The independent newspaper of the University of Iowa community since 1868

The Daily Iowan

The independent newspaper of the University of Iowa community since 1868

The Daily Iowan

The independent newspaper of the University of Iowa community since 1868

The Daily Iowan

International Iowa field hockey players find home

The Hawkeyes have eight international players on this year’s roster.
Iowa+midfielder+Sofie+Stribos+meets+with+supporters+after+a+field+hockey+exhibition+match+between+Iowa+and+Northwestern+at+Grant+Field+in+Iowa+City+on+Saturday%2C+Aug.+19%2C+2023.+The+Hawkeyes+defeated+the+Wildcats%2C+3-1%2C+at+their+first+home+game+of+the+season.
Cody Blissett
Iowa midfielder Sofie Stribos meets with supporters after a field hockey exhibition match between Iowa and Northwestern at Grant Field in Iowa City on Saturday, Aug. 19, 2023. The Hawkeyes defeated the Wildcats, 3-1, at their first home game of the season.

What many people don’t know is that field hockey is more popular in Europe than in the United States. Athletes grow up with a stick and ball in their hands at an early age.

“Field hockey is one of the more popular sports in the world and over in Europe,” Iowa head coach Lisa Cellucci said. “They grow up playing it and just the skill level is really high.”

**Exercise brief:**
List the full name of every person named in the article on Iowa's international field hockey players, in order of first appearance.

**Data for analysis:**

First-principles data

| Formula | Space group | Case | Method | Remark | Result |
|---|---|---|---|---|---|
| NbMn(10-10) | R-3m | t<sub>film</sub> = 5.2 Å | DFT (PBE) | doubtful | electronic density of states near the Fermi level (within about 0.2 eV) 1.260 states/eV per atom |
| KH2OBr3 | Pc | - | DFT (PBEsol) | doubtful | effective mass of electrons 1.09 m_e |
| Mg<sub>3</sub>ZnO<sub>4</sub>(110) | P4/mmm | t<sub>film</sub> = 10.7 Å | HSE06 hybrid DFT | - | theoretical band-gap energy 3.94 eV |
| GeSi<sub>3</sub>(100) | C2 | 6.8 Å film with H-terminated surfaces | DFT (PBE) | - | ionization energy 4.36 eV |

**Solution for this problem:**
- Sofie Stribos
- Cody Blissett
- Lisa Cellucci